Losses can be grouped into two broad categories in terms of their tangibility and temporality. It is the kind of losses that are impalpable and eternal that are harder to acknowledge, navigate, and heal. Loss of representation in discourse, both historical and contemporary, is an example. It is the loss of your identity being recognized with all its dimensions, your problems being addressed with all their specificities, your origins being chronicled with all their richness, and your stories being told with all the depth your lived experiences have. Of all the devastation colonization left in its wake, one of the most enduring is on the prevalence of Eurocentric ways of conceptualizing the world and its elements. For the white colonizers, everything was binary: savages and civilized, developed and developing, virtuous and base. By reducing all the non-whites as others and categorically disparate from the white, it became easier to discard the others. The category in power would subjugate the other into accepting the case without argument.

We have inherited the binary lens and subsequent understanding of the world as neatly cleaved into categories, each one as distinct from another. In doing so, we have discarded and subjugated into silence not just the others but those that cannot be as neatly classified into either groups or those that can be classified into more than one group. We have barely recognized genderfluid people and women of color as lives worth peering into and mapping. It is a glaring yet conveniently dismissed result that human lives cannot be reduced to dated, mechanical constructs useful for analyzing carbohydrates; they perhaps more nuance to them that, at least now, should be accommodated for. Lack of recognition perpetuates manifolds of oppression: without integrating the intersecting categories of race, gender, class, and sexuality amongst many others into the mainstream, we have effectively taped them to the margins. Those in the margins neither have a discernable past to repair, a grounded present to claim, nor a definitive future to aspire to. Not only is their marginalization an act of violence but it leads to and sustains other acts of violence: their silence makes them prey to acts of physical, emotional, and mental attack. Not only does marginalization ensure the absence of institutional safeguards to protect them, it creates obstacles for the marginalized to be socio-economically mobile in an upwards trajectory.

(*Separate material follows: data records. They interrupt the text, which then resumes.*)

crystal & space group & method & result \\
\hline
HfTe3 & P21/m & r2SCAN+D3(BJ) & average distance from Hf to its 8 nearest neighbors 2.994 Å \\
HfTiTe6 & Pm & r2SCAN+D3(BJ) & average distance from Hf to its 8 nearest neighbors 2.989 Å; average distance from Ti to its 8 nearest neighbors 2.920 Å \\
HfS$_{3}$ (hafnium trisulphide) & P2$_{1}$/m & r2SCAN+D3(BJ) & average distance from Hf to its 8 nearest neighbors 2.617 Å \\
HfTi2Fe6Sn3 & Immm & DFT (r2SCAN) & average distance from Hf to its 8 nearest neighbors 2.649 Å \\
Hf$_{2}$ZrRu$_{3}$Fe$_{3}$Si$_{3}$ & Imm2 & hybrid DFT (HSE06) & average distance from Hf to its 8 nearest neighbors 2.607 Å \\
HfV$_{2}$Pd$_{2}$ & Cmcm & DFT (r2SCAN) & average distance from Hf to its 8 nearest neighbors 2.695 Å \\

compound; case; functional; remark; log10 of the net rate per site in s⁻¹, ignoring competing reactions (150 °C); log10 of the net rate per site in s⁻¹, ignoring competing reactions (250 °C); log10 of the net rate per site in s⁻¹, ignoring competing reactions (350 °C); log10 of the net rate per site in s⁻¹, ignoring competing reactions (450 °C)
methylated amorphous SiO2 (a model of SiOCH), with 2.8 Si-CH3 and 1.4 OH per nm², carrying the product of C-H* + RuO4 → C-(RuO4·H)*; reaction RuO2(OH)(μ-O)* + H2 → RuHO2(μ-O)* + H2O, 1.45 nm² cell, gas at 10 Pa; transition-state theory on optB88-vdW//r²SCAN+rVV10; "not checked against measurements; one patch of a glass that a learned potential made; the slab may have a lower form; with estimated vibrations"; -13.7; -10.6; -8.5; -6.9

No injury is purely structural, though. The marginalized, on a personal level, are incessantly diminished until they internalize their marginality, their dispossession of worth and of home. Turned away from all places for not being the right person of color or woman or poor, they remain perpetually displaced without a sense of belonging or shred of validation or sliver of security. They are burgeoning with trauma of being forgotten and it is with urgent need that they call out for intersectionality, of being embraced with all aspects of their identity without diminishing or dismissing any. Intersectionality is simply, then, a recognition that their existence is valid not our definitions, and that we must broaden our understanding of the social world. Intersectionality is important not just because we have to redress the pain of the marginalized but also, to rectify the injustice we do to ourselves by denying ourselves the world in all its profound variety.